In situ Learning-Based Spin Engineering of Pulsed Dynamic Nuclear Polarization

TL;DR

This paper introduces an in situ machine learning approach to design efficient pulsed DNP sequences directly on spin systems, improving NMR and MRI sensitivity and quantum sensing capabilities.

Contribution

It presents a novel in situ pulse sequence design method combining Bayesian machine learning and constrained random walks for complex spin systems.

Findings

Efficient broadband DNP sequences were successfully designed in situ.

Experimental protocols matched well with in silico benchmarks.

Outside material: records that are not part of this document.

First-principles data

Q: What does r2SCAN give for V2CoRh9 (P4/mmm, tetragonal)?
A: The N(EF) is 0.72 per eV per atom.

Task: estimate the r2SCAN result for Y4CuS3 (Cmmm, orthorhombic).
Answer: single-crystal elastic constant C44 30.7 GPa, single-crystal elastic constant C55 73.9 GPa and single-crystal elastic constant C66 32.3 GPa

Task: estimate the r2SCAN result for Zr2TiPd4As4 (Pm, monoclinic).
Answer: nearest-neighbour Pd–As distance 2.49 Å, nearest-neighbour Ti–As distance 2.54 Å and nearest-neighbour Zr–As distance 2.75 Å

Task: estimate the r2SCAN+U+rVV10 shifted to the HSE06 gap result for Ag3VCl7 (Cm, monoclinic).
Answer: RI (long-wavelength limit) 2.37, optical permittivity ε_opt 5.64, refractive index at 589 nm 1.84, Δn (long-wavelength limit) 0.154, refractive-index anisotropy at 589 nm 0.248 and photon energy at which the direct absorption coefficient reaches 1 μm⁻¹ 1.47 eV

Q: What does r2SCAN+rVV10 give for BiHgI in C2/m?
A: The n(I 5p) per atom summed over filled states is 5.5 and the occupied I 5p band center relative to the valence band maximum is -2.46 eV.

Q: What does DFT-r2SCAN give for CoNiAs2 in P-3m1?
A: The n(As 4p) per atom summed over filled states is 3.6 and the occupied As 4p band centre relative to EF is -4.45 eV.

Task: estimate the DFT-r2SCAN result for NaMg(SO4)F·2H2O in P21/m.
Answer: n(H 1s) per atom summed over filled states 0.4, occupied H 1s band center relative to the valence band maximum -7.09 eV, n(S 3p) per atom summed over filled states 1.2, occupied S 3p band center relative to the valence band maximum -5.87 eV, n(O 2p) per atom summed over filled states 5.0 and occupied O 2p band center relative to the valence band maximum -3.12 eV

Task: estimate the DFT-r2SCAN result for LaCuTa2O7Cl in P4/mmm.
Answer: n(Ta 5d) per atom summed over filled states 2.3, occupied Ta 5d band center relative to the valence band maximum -5.02 eV, n(O 2p) per atom summed over filled states 4.9, occupied O 2p band center relative to the valence band maximum -3.63 eV, n(Cl 3p) per atom summed over filled states 5.6 and occupied Cl 3p band center relative to the valence band maximum -1.68 eV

## tetragonal PtTl2Cl5Br in I4mm, #107, neutral V_Br, 36-atom supercell
PBEsol results
total magnetization of the cell: 1 μB
maximum spin magnetic moment on a single atom: 0.423 μB

## monoclinic AlSc3N4 in P2/m, #10, neutral V_N (site 5 of 6), 32-atom host supercell, chemical potentials taken from the elemental phases
LDA results
remark: doubtful: it includes the strain energy of another functional's geometry
energy of formation: 4.59 eV

## rhombohedral Al5Mo in R-3c, #167, Bi_Mo, site fraction 1/8
OFR2 results
remark: doubtful: it includes the strain energy of another functional's geometry
energy of substitution: 5.08 eV

## orthorhombic SiSe2 in Ibam
LDA results
remark: doubtful: it includes the strain energy of another functional's geometry
E_f: -0.36 eV atom⁻¹
measured: formation enthalpy -180 kJ/mol (298 K, thermochemical tables)

## SrW4O12 in Im-3m, neutral C interstitial, 34-atom cell, from the pure elements
HSE06 results
remark: doubtful: it includes the strain energy of another functional's geometry
energy of formation: 10.01 eV

## tetragonal AlAgCoTi in P4mm, #99
PBEsol results
average DOS within approximately ±0.2 eV of the Fermi level: 0.889 states/eV per atom
average vF: 2.481 10⁵ m/s
G_Hill: 55.46 GPa
Young's modulus E in the Hill approximation: 147.6 GPa
C11: 195.5 GPa
C12: 118.3 GPa

## CdSbO3 in R3, neutral Cd vacancy (site 2 of 2), 30-atom cell, from the pure elements
r2SCAN results
energy of formation: 1.51 eV

## hexagonal NaIBr2 in P63/mmc, #194
r2SCAN results
electron band mass: 0.44 m₀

Simulation summary

YRh₂B₂C in I4/mmm, No. 139
functional: r²SCAN
magnetic moment per atom: 0.0 μ_B/atom

antiperovskite Ni₃CdC
functional: GGA-PBEsol
magnetic moment per atom: 0.0 μ_B/atom

Zr4AuN2 in I4/mmm
functional: r²SCAN
magnetic moment per atom: 0.0 μ_B/atom

SrAgAs in P6₃/mmc, No. 194
functional: GGA-PBE
magnetic moment per atom: 0.0 μ_B/atom

Cs₂GeI₄ in I4/mmm, No. 139
functional: optB86b-vdW
magnetic moment per atom: 0.0 μ_B/atom

Cd2Zr3Se8 in R-3m
functional: r2SCAN+rVV10
magnetic moment per atom: 0.0 μ_B/atom

Dy₂CoGa₈ in P4/mmm, No. 123
functional: r²SCAN
remark: 4f moments left out
magnetic moment per atom: 0.0 μ_B/atom

GaZrSe in P4/nmm, No. 129
functional: r2SCAN+rVV10
magnetic moment per atom: 0.0 μ_B/atom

DFT results

Compound	Symmetry	Method	Remark	Highest phonon wavenumber at q = 0 (without LO–TO splitting) [cm^-1]
Nb2VCN2	#164	MACE-MPA-0 (machine-learned potential)	without LO-TO splitting	505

Calculated properties

crystal  case  method  remark  optical mass for E ∥ c in the rigid-band model of the undoped crystal at matched hole density [m₀]  hole optical effective mass perpendicular to c from the rigid bands of the pristine host at equal carrier density [m₀]
2H-WSe2 (P63/mmc) with V on 2% of the W sites (3.2×10²⁰ cm⁻³)  bulk layered crystal, periodic array of neutral dopants, at the undoped r2SCAN+rVV10 lattice, no spin-orbit coupling  TASK on r²SCAN+rVV10 geometries  the same calculation in HSE06 missed its lab check  0.917  0.777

Calculated properties

ordered ZnSiSb0.5As1.5 (#5), substitutional Al on the Si site by a hydrogen-like model (on r2SCAN's band mass) (remark: a hydrogen-like estimate) => defect's acceptor level, above the valence-band top 0.02 eV, defect's deepest level, from the nearer band edge 0.02 eV
ScTaC (#156) by r2SCAN+rVV10 => density 8.71 g/cm³, energy above competing phases 109 meV/atom, cohesive energy 7.30 eV/atom, states at Fermi level 0.54 per eV per atom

Calculated properties

crystal	space group	case	functional	remark	ionization potential [eV]
(101)-oriented Li$_{4}$RuH$_{5}$ surface	I4/m, No. 87	-	r2SCAN meta-GGA	-	2.96
(021)-oriented SmNpO$_{4}$ surface	Fddd, No. 70	-	r2SCAN meta-GGA	4f levels left out	5.13
(001)-oriented CaWO$_{4}$ surface	I4$_{1}$/a, No. 88	-	r2SCAN meta-GGA	-	7.87
(0001)-oriented Be$_{2}$(BO$_{3}$)F surface	R-3c, No. 167	-	r2SCAN meta-GGA	-	9.01
(001)-oriented CaFe2O4-type BaLa$_{2}$O$_{4}$ surface	-	-	r2SCAN meta-GGA	-	4.54
(102)-oriented MgBeTe$_{2}$ surface	I-42d, No. 122	-	r2SCAN+rVV10	-	5.76
(11-20)-oriented ZnMnSe$_{2}$ surface	R3m, No. 160	-	r2SCAN meta-GGA	-	5.78
AgHg2GaTe4	I-42m	(001) surface	r2SCAN+rVV10	-	5.25
RbK2Au3Sb2	R-3m	(0001) surface	r2SCAN+rVV10	-	3.02
C6H14N4	C2/c	(100) surface	r2SCAN+rVV10	-	3.99
(010)-oriented AgHgSbSe$_{2}$ surface	P2$_{1}$/m, No. 11	-	r2SCAN+rVV10	-	5.17
SiTe	Cmc21	(010) surface	r2SCAN+rVV10	-	4.70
Calculations on Mg4SSe3 (Cc) with DFT-PBEsol yield an atomic volume of 25.2 A^3/atom.
Calculations on orthorhombic ordered Mg0.75Zn0.25O (Cmmm) (uniaxial [100] strain of +0.5%) with DFT-PBE yield an atomic volume of 9.8 A^3/atom.
With PET-MAD-S 1.6 (machine-learned potential), we obtain for SnGeP2 (I-42d) an atomic volume of 22.5 A^3/atom.
Calculations on trigonal hafnium ditelluride (P-3m1) with optB88-vdW yield an atomic volume of 31.6 A^3/atom.
With DFT-r2SCAN, we obtain for monoclinic Zr3NbMo2N6 (Cm) an atomic volume of 11.5 A^3/atom.
Calculations on monoclinic CoRuNi2Ge4 (Pm) (uniaxial [010] strain of -2.4%) with DFT-PBEsol yield an atomic volume of 13.3 A^3/atom.
With PW91, we obtain for orthorhombic ordered W0.75Mo0.25 (Cmmm) an atomic volume of 16.1 A^3/atom.
Calculations on hexagonal TiSiC2 (P6_3mc) with PET-OMat-S+D3(BJ) (machine-learned potential) yield an atomic volume of 11.6 A^3/atom.
Experimentally, unstrained MoO3 (P21/c) has a volume of 13.18 Å³/atom (diffraction). Calculations on β′-molybdenum trioxide ((001)-plane biaxial strain: +0.5%) with DFT-r2SCAN yield an atomic volume of 13.5 A^3/atom.
With DFT-r2SCAN, we obtain for tetragonal Ag2CuAl9 (P4/mmm) ((001)-plane biaxial strain: +2.4%) an atomic volume of 16.3 A^3/atom.
As measured, WS2 (R3m) has a volume of 17.74 Å³/atom (diffraction). With DFT (LDA), we obtain for WS2 (R3m) an atomic volume of 17.2 A^3/atom.
Calculations on Cd3SnTe4 (P4/mmm) with DFT-r2SCAN yield an atomic volume of 29.1 A^3/atom.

Within r²SCAN+U shifted to the HSE06 gap, O7P2V (Fdd2) is found to have a long-wavelength index of refraction of 1.67, an optical permittivity ε_opt of 2.77, a refractive index n (λ = 589 nm) of 1.68, a long-wavelength birefringence of 0.151, a birefringence Δn at 589 nm of 0.162 and an Abbe no. of 52.
Within DFT (r2SCAN), Au4Ca3Ga7 (C2/m) is found to have a modulus of rigidity (G) of 28.6 GPa, a Young's modulus (Y) of 76.4 GPa, a Poisson ratio of 0.33, a density ρ of 8.47 g/cm3, a modulus of hydrostatic compression of 76.7 GPa and an elastic anisotropy (universal index) of 0.94.
Rb2ZrCl8 (C2/m) was studied in r²SCAN+rVV10 shifted to the HSE06 gap, where its long-wavelength index of refraction equals 1.75, its optical permittivity ε_opt equals 3.06, its refractive index n (λ = 589 nm) equals 1.80, its long-wavelength birefringence equals 0.278, its birefringence Δn at 589 nm equals 0.330 and its Abbe no. equals 21.
Within DFT (r2SCAN), In4Sr (Cmcm) is found to have a V/N of 28.4 Å^3/atom.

Method enhances sensitivity in NMR, MRI, and quantum sensing applications.

Abstract

Pulsed Dynamic Nuclear Polarization (DNP) is currently receiving substantial interest as a means to enhance the sensitivity of nuclear magnetic resonance (NMR) and magnetic resonance imaging (MRI) by orders of magnitude. It has also received much attention as a central ingredient in many modalities of electron spin-involved quantum sensing. Relative to spin engineering associated with NMR, the design of efficient pulsed DNP experiments with a broad experimental scope are challenged by large electron-nuclear spin systems, large electron spin-involved interactions, and instrumental non-idealities and limitations. All of this may challenge traditional NMR-like theoretical and numerical pulse sequence engineering. Exploiting state-of-the-art instrumentation and taking advantage of the high sensitivity of DNP relative to NMR, we here demonstrate the use of combinations of Bayesian machine learning methods and constrained random walk procedures to design pulse sequences \textit{in situ}, by experiments, directly on the spin systems responding to spectrometer instructions. For trityl and nitroxide samples, it is demonstrated that efficient broadband DNP pulse sequences can be designed in situ with experimental protocols benchmarked against in silico analogs.